Now, my concern isn't the report itself, but Santana's apparent effort to secretly edit its contents and her use of a private email to do it.

When I spoke to Santana last week she said that "from the bottom of (her) heart" she only wanted to make sure Frazier's report "was complete and thorough." She was worried that a draft copy might be leaked, so she asked for it to be sent to her private email.

But Winston reported that other emails he obtained between Frazier and Santana show Santana tried to keep critical portions of the report from being made public.

It seems clear that this mess involved more than helping Frazier get his facts straight. And given that Santana commands the police department and made the decision to have it remove Occupy's tent village from in front of City Hall on Oct. 25, she has a conflict of interest in being involved at all, a point that she disputed when we spoke.

Public officials use private email accounts to communicate secretly, or at least outside what they think can be disclosed under the public records act. It's shameful. Santana told me she considers public business conducted with her private account to be public record. That's great, but she and others who do this need to stop for the sake of their own integrity. The law is antiquated, giving unscrupulous officials a place to hide.

It defines a public record as: anything written or otherwise recorded that contains public business. It must also be "prepared, owned, used, or retained by any state or local agency regardless of physical form or characteristics."

But the Public Records Act, signed into law by former Gov. Ronald Reagan in 1968, needs major overhauling to catch up with our technological age. It no longer is where information resides that defines its public nature, it's the subject matter. That's just common sense.

The problem is that in 2008 state appellate justices upheld an idiotic decision by a San Joaquin County Superior Court judge that emails in the private account of a Tracy City Council member weren't public records even though they contained public business.

In that case, council member Suzanne Tucker used personal email though her home computer to correspond in her official capacity with the U.S. Department of Energy about a proposed expansion of Livermore National Laboratory. Tracy's leaders didn't disclose Tucker's emails when the Tracy Press asked for all official correspondence about the lab. But the Press also asked the energy department for emails and it released Tucker's. Eventually it all ended up in court, seeming like a certain decision on the side of transparency.

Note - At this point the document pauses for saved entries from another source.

Task: estimate the ML-r²SCAN+rVV10 result for Ge15Se22W63 glass (remark: a learned potential made the glass).
Answer: Young's modulus 115 GPa

Task: estimate the ML-r²SCAN+rVV10 with HSE06 band edges result for Na substituting for Cd in cubic MgCd7Te8 (F-43m, No. 216) (remark: further charges may be stable).
Answer: transition level above valence band (0/-1) 0.09 eV

Q: What does ML-r²SCAN+rVV10 give for KRbMgPo2 (P21/c)?
A: The mean linear thermal expansion at 300 K is 25.5 ppm/K.

Task: estimate the ML-r²SCAN+rVV10 result for orthorhombic Zr3Sb2Se (001) (Cmcm, No. 63).
Answer: work function 3.96 eV

Task: estimate the ML-r²SCAN+rVV10 with HSE06 band edges result for Fe(110) on YF3(001) (β-YF3 structure).
Answer: electron barrier 3.90 eV

Q: What does ML-HSE06 hybrid DFT give for orthorhombic K4SnO3 (Pbca, No. 61)?
A: The estimated band gap is 3.10 eV.

Q: What does ML-r²SCAN+rVV10 with HSE06 band edges give for P6_3/mmc molybdenum disulfide (0001) with a Fd-3m MgRh2O4 (111) overlayer?
A: The valence offset (film less substrate) is -0.36 eV.

Task: estimate the ML-r²SCAN+rVV10 result for P6_3/mmc carbon (0001)/P2/c scandium niobate (110) (remark: this method failed a lab check).
Answer: work of separation 0.32 J/m²

Q: What does ML-r²SCAN and HSE06 give for rhombohedral LaYO3 (R-3c, No. 167)?
A: The electronic permittivity is 3.95.

Q: What does ML-optB86b-vdW give for monoclinic Zn2InNbN4 (Pc, No. 7)?
A: The estimated band gap is 1.83 eV.

Task: estimate the ML-r²SCAN+rVV10 result for 44.2HfO2-39.5SrO-16.3Ta2O5 glass (mol%) (remark: a learned potential made the glass).
Answer: formation energy -3.45 eV/atom

Q: What does ML-r²SCAN and HSE06 give for hexagonal NdP3O9·3H2O (P-6, No. 174)?
A: The static permittivity is 6.10.

Q: What does ML-r2SCAN meta-GGA give for Bi in Mo at 550 K?
A: The free energy of segregation to grain boundaries is -1.65 eV.

Task: estimate the ML-r2SCAN meta-GGA result for orthorhombic ZrAu3 (001) (Pmmn, No. 59).
Answer: surface energy 1.31 J/m²

Task: estimate the ML-r2SCAN meta-GGA result for La and Pd on each other's sites in LaPdN (P63/mmc) (charge: 0).
Answer: energy to exchange two nearby atoms 5.27 eV

Q: What does ML-r2SCAN meta-GGA give for monoclinic Ni3IrSi4 (P2_1/m, No. 11)?
A: The estimated band gap is 0.00 eV.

But Judge Lauren Thomasson strapped on blinders and interpreted the law literally: Tucker wasn't a "state or local agency." Her computer and email were private despite what she might be discussing with the feds.

The Press appealed. But appellate justices sided with Thomasson on a technicality. The newspaper's original request didn't name Tucker. It just asked for all council email. Tucker, justices wrote, wasn't a named party in the suit. Out it went.

Five years later, we are left with nothing concrete on this issue. How many public officials use private email for public business? How can we even know? But let's not be naive. It happens. One needs to look no further than Deanna Santana.

From the bottom of my heart I can tell you the Public Records Act needs to be brought into the 21st Century. Now.